Afghanistan: 500,000 refugees could flee the country this year, says UN

·5 min read
Evacuees in Afghanistan
Evacuees in Afghanistan

Half a million refugees could flee Afghanistan by the end of this year, the United Nations has said, as the UK drew its civilian evacuation to a close.

The warning was issued by the organisation on Friday ahead of the final withdrawal of US troops by August 31, after which the country is expected to descend into further violence and instability.

While the humanitarian emergency is currently contained within Afghanistan, the United Nations High Commissioner for Refugees (UNHCR) told reporters it was preparing for a worst-case scenario of “around 500,000 new refugees in the region”.

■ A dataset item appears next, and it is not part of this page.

CaMg5In6 [Cmmm]; ML-r²SCAN; Poisson ratio (ν): 0.306
BiAu4O8 [C2/m]; ML-r2SCAN+U; Poisson ratio (ν): 0.343
SrIn2Ga [P4/nmm]; ML-r²SCAN; Poisson ratio (ν): 0.271
As3Te2S2 [C2/m]; ML-r2SCAN+rVV10; Poisson ratio (ν): 0.310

It came as Ben Wallace, the Defence Secretary, announced on Friday morning that UK evacuation had entered its final stages and admitted that approximately 1,000 Afghans eligible to come to Britain may not “make it” in time.

Confirming that processing facilities at the Baron Hotel, outside the capital’s airport, had been closed, he added that he felt “deep regret” that not everyone eligible had been evacuated.

While almost 14,000 people have been evacuated through Operation Pitting, the number remaining in Afghanistan is thought to include between 800 and 1,100 Afghans, as well as 100 to 150 Britons.

Prime Minister describes situation as ‘extremely horrible’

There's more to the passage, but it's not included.